Price versus Wage Indexing
Amity Shlaes at Bloomberg is trotting out the old let's save Social Security by using price rather than wage indexing:
Social Security Peg Is a Fix Boomers Can Embrace, by Amity Shlaes, Bloomberg: ...On Oct. 15 the first baby boomer demonstrated she's ready for more beach-time by applying for a Social Security pension. ... As the boomers head for the beach, the revenue flowing to the government will begin to recede.
Many Americans believe ... there's nothing they can do but watch. This is wrong. Fixing Social Security is doable. ... Though you might have missed it, the best method for such a fix was offered by Fred Thompson..., ''one of the things that could be done would be to index benefits to inflation. Index benefits to inflation for future retirees.''...

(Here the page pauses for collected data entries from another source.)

DFT results

MgGeP2 (I-42d), at 4.5 GPa / MS2 / mean atomic volume 20.9 Å³ per atom
L12 PtNi₃ (Pm-3m, #221), uniaxial [110] strain of +1.5% / DFT-r2SCAN / mean atomic volume 12.0 Å³ per atom
SnTe3 (P4/nmm) / PET-OMAD-S (machine-learned potential) / mean atomic volume 30.9 Å³ per atom
Ca2B2SiO7 (P-421m) / SevenNet-0 (machine-learned potential) / mean atomic volume 10.4 Å³ per atom; vs expt.: volume = 10.19 Å³/atom (diffraction)
Nb₃V₃Fe₂ (Fmmm, #69), Fmmm-ordered, unlike-pair fraction 75% / DFT-PBEsol / mean atomic volume 13.8 Å³ per atom
Zn2HgTe3 (P1) / DFT-r2SCAN / mean atomic volume 27.8 Å³ per atom
C₁₂H₈AgN₅O₃ (C2, #5), at 1.5 GPa / CHGNet 0.3.0+D3(BJ) (machine-learned potential) / mean atomic volume 9.8 Å³ per atom; vs expt.: C12H8AgN5O3 (C2) at ambient pressure: volume = 11.46 Å³/atom (293 K, diffraction)
Cu₂TiSe₂Te (Imm2, #44), +3% biaxial strain parallel to (001) / DFT-PBEsol / mean atomic volume 23.1 Å³ per atom
Mg5Ag3 (Cmmm) / optPBE-vdW / mean atomic volume 19.3 Å³ per atom
CrPt₅ (P4/mmm, #123), +0.5% biaxial strain parallel to (001) / vdW-DF2 / mean atomic volume 16.6 Å³ per atom
Ag₃Rh₃Ir₆Al₄ (Cm, #8), at 6 GPa / DFT-PBEsol / mean atomic volume 14.0 Å³ per atom
Sn₄Ge₅Si₅ (R3m, #160), -1% biaxial strain parallel to (0001) / vdW-DF2 / mean atomic volume 27.7 Å³ per atom
Fe₃PtPdNi₇ (Fmmm, #69), Fmmm-ordered, unlike-pair fraction 100% / DFT-r2SCAN / mean atomic volume 11.7 Å³ per atom
Hf3ZrC2 (Pm) / DFT-PBEsol / mean atomic volume 16.1 Å³ per atom
ordered Si₁.₅Ge₀.₅C (Cmc2₁, #36), uniaxial [100] strain of -0.5% / DFT-r2SCAN / mean atomic volume 13.1 Å³ per atom
GaB₃N₃P (Imm2, #44) / rev-vdW-DF2 / mean atomic volume 15.2 Å³ per atom
Ba₂PbUO₆ (Fm-3m, #225) / MACE-MPA-0 (machine-learned potential) / mean atomic volume 18.7 Å³ per atom
Sr₂SiCN₄ (C2/m, #12), -0.8% biaxial strain parallel to (001) / DFT-r2SCAN / mean atomic volume 18.2 Å³ per atom
SrZn₃Ga (I4mm, #107) / MACE-MPA-0 (machine-learned potential) / mean atomic volume 21.0 Å³ per atom
Sr3RuO6 (C2/m) / DFT-r2SCAN / mean atomic volume 14.7 Å³ per atom
PbMnZnF₆ (P312, #149) / WC / mean atomic volume 14.9 Å³ per atom
KCrSe2 (R-3m) / DFT-r2SCAN / mean atomic volume 23.5 Å³ per atom
Al₃P₂As (P3m1, #156), at 2 GPa / GFN1-xTB (tight binding) / mean atomic volume 20.9 Å³ per atom
Hf₃Pd₂Al₃ (P-62m, #189), uniaxial [1-100] strain of -1% / r2SCAN-L / mean atomic volume 18.2 Å³ per atom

{"formula": "Fm-3m HfN(100) on Fm-3m HfC(100)", "xc": "r2SCAN+rVV10", "work of separation [J/m2]": 4.56, "shortest film–substrate distance [Å]": 2.22, "contact potential [eV]": -1.90}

{"compound": "ZnCd3S4", "space_group": "#9", "system": "neutral Zn vacancy (V_{Zn}), 32-atom cell", "method": "r2SCAN", "average outward displacement of the defect's nearest neighbors [Å]": 0.082, "largest displacement magnitude among host-lattice atoms [Å]": 0.161}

## CsCl-type barium telluride
r2SCAN+rVV10 results
ΔH_f: -1.97 eV/atom
expt.: BaTe (Fm-3m): formation enthalpy = -269.6 kJ/mol

## monoclinic Cl12Fe12HgO13 [Pm, monoclinic]
r2SCAN+U results
ΔH_f: -1.38 eV/atom

## tetragonal CsP2Rh2 [I4/mmm, tetragonal]
r2SCAN+rVV10 results
ΔH_f: -0.86 eV/atom

## PbO2 [Pnma]
r2SCAN results
ΔH_f: -0.90 eV/atom
expt.: PbO2 (tetragonal, P42/mnm): formation enthalpy = -277.4 kJ/mol (298 K)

Under the current system, seniors' base pension ... is calculated to reflect not only inflation but also real increases in the average wage over their careers. Real wages in the U.S. tend to rise over time... Growing productivity gives workers this reward. ...
Thompson was suggesting that we base the formula upon inflation alone. Then every pensioner gets what his big brother or sister did, adjusted for inflation. But not more.
Some call such an adjustment ''a cut.'' But the change is only a cut against what is on the theoretical Social Security books. ...[T]he change could better be described as ''a reduction in growth.''...
So why do plans like Thompson's get so little traction?
As Thompson demonstrated, the Keynesian lexicon over indexing is a problem. These days we don't really know what we are saying when we talk about inflation. ''Wage inflation'' in this context happens to include a real increase in wages. ...
How about a $100 million ad campaign to demystify Thompson's peg proposal? ... If a clear explanation of this problem actually penetrated the boomer consciousness, they might be willing to trim growth in benefits. ...
As we know, the crisis in Social Security is way overblown, so I don't mean to buy into the hysteria by responding, but let's take a look at the proposal anyway because we are sure to hear it again.
First, the comment about Keynesian lexicon getting in the way is pretty uninformed (to put it mildly). It does appear that someone doesn't "really know what we are saying when we talk about inflation."
The basics are very simple. Remember the basic equation for profit maximization from your principles of microeconomics class? It said that the money wage equals the price level times marginal productivity (you may have called the right-hand side the value of marginal product of labor). It's nothing more than MC = MR on the input side, the standard profit maximization condition:
W = P*MP
Or, in terms of the real wage
W/P = MP
Now put the first equation in percentage change terms:
%ΔW = %ΔP + %ΔMP
or, in words,
wage inflation = price inflation + growth in productivity.
All she is saying is that the change in real wages, (Δ%W - %ΔP) equals the change in productivity. There's nothing Keynesian about that, it's just a basic neoclassical result, and her attempt to take a swipe at Keynesians reveals the political rather than economic nature of her argument.
Now, as to indexing, here's what happens if you don't adjust for rising living standards. Nominal wage indexing (as is done now) accounts for both changes in inflation and changes productivity over time (see the %Δ equation above), whereas price indexing only adjusts for price changes, it makes no allowance at all for changes in living standards (i.e. for changes in productivity).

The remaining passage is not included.